Authorities for the Interest on Unmatured Debt and Interest on Other Liabilities as at June 30, 2014 are $26,297.0 million compared to $27,134.0 million at the same period in 2013-14. The decrease of $837.0 million is mainly due to the following factors:
- Interest on Unmatured Debt – A reduction of $254 million which is largely due to assets maturing under the Insured Mortgage Purchase Program in 2013–14; and
- Other Interest Costs – A reduction of $583 million which is due to a decrease in the average Government of Canada long-term bond rate, which is used to calculate interest on the public sector pension obligations pertaining to service pre-April 1, 2000.
- Canadian Securities Regulation Regime Transition Office (CSTO) – An increase of $9.1 million which reflects the anticipated transfer to the CSTO in 2014–15 to fulfill its mandate of assisting in the establishment of a Canadian securities regulation regime and a Canadian regulatory authority; and
- Domestic Coinage – A decrease of $4.0 million which reflects the savings identified as part of the Budget 2012 Spending Review.

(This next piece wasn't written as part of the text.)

{"formula": "the aqueous equilibrium [YF2(H2O)6]⁺ ⇌ [YF2(OH)(H2O)5] + H⁺", "xc": "ωB97M-V/SMD//B3LYP-D4 with 12 explicit outer waters", "remark": "this method missed its lab check; the method's mean absolute error on like measurements is 1.6 log units", "−log Ka at 25 °C": 10.0, "standard Gibbs energy of reaction (ΔrG°) at 25 °C [kJ mol⁻¹]": 56.9}
{"formula": "zinc-blende SiGe", "sg": "F-43m", "case": "Pt migration by the interstitial mechanism, an ordered alloy, path: the lowest for long-range travel, charge 0", "xc": "DFT-PBEsol", "remark": "not checked against measurements", "minimum eigenvalue of ΔPij = Pij(saddle) − ⟨Pij(ground state)⟩, averaged over orientations, P being the elastic dipole tensor (positive for expansion) [eV]": -4.8, "ΔP2 (ΔP1 ≤ ΔP2 ≤ ΔP3), principal values of the saddle-point elastic dipole minus the orientation-averaged ground-state dipole, positive = expansive [eV]": -4.3, "ΔP_max, largest principal elastic dipole of the transition state after subtracting the orientation-averaged ground-state dipole (positive for dilatation of the crystal) [eV]": 2.7}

Non-budgetary authorities related to the value of loans disbursed to Crown Corporations participating in the Crown Borrowing Framework are not reflected in the Estimates. The gross borrowing requirements for Crown Corporations are driven by the need to match the term and structure of the borrowing requirements of corporations’ clients. These activities are influenced by current, and expectations of future, economic conditions and can vary greatly over a short period of time. For example, if clients of the Crown Corporation are seeking short-term, floating rate loans, the Crown Corporation will seek to match that with short-term borrowings from the government. This will result in the loan being refinanced several times through the year, with higher gross borrowings associated with a smaller net borrowing amount. This can change very quickly should market conditions suggest interest rates are going to rise and their clients seek to lock in their borrowing costs through longer term borrowings. As such, there can be very large and significant variances both inter-year and intra-year. Given the risk of forecast inaccuracy and that the gross advances to Crown Corporations are a non-budgetary item and do not impact on the net-debt of the government, the Department only reports on actual borrowings by the Crown Corporations.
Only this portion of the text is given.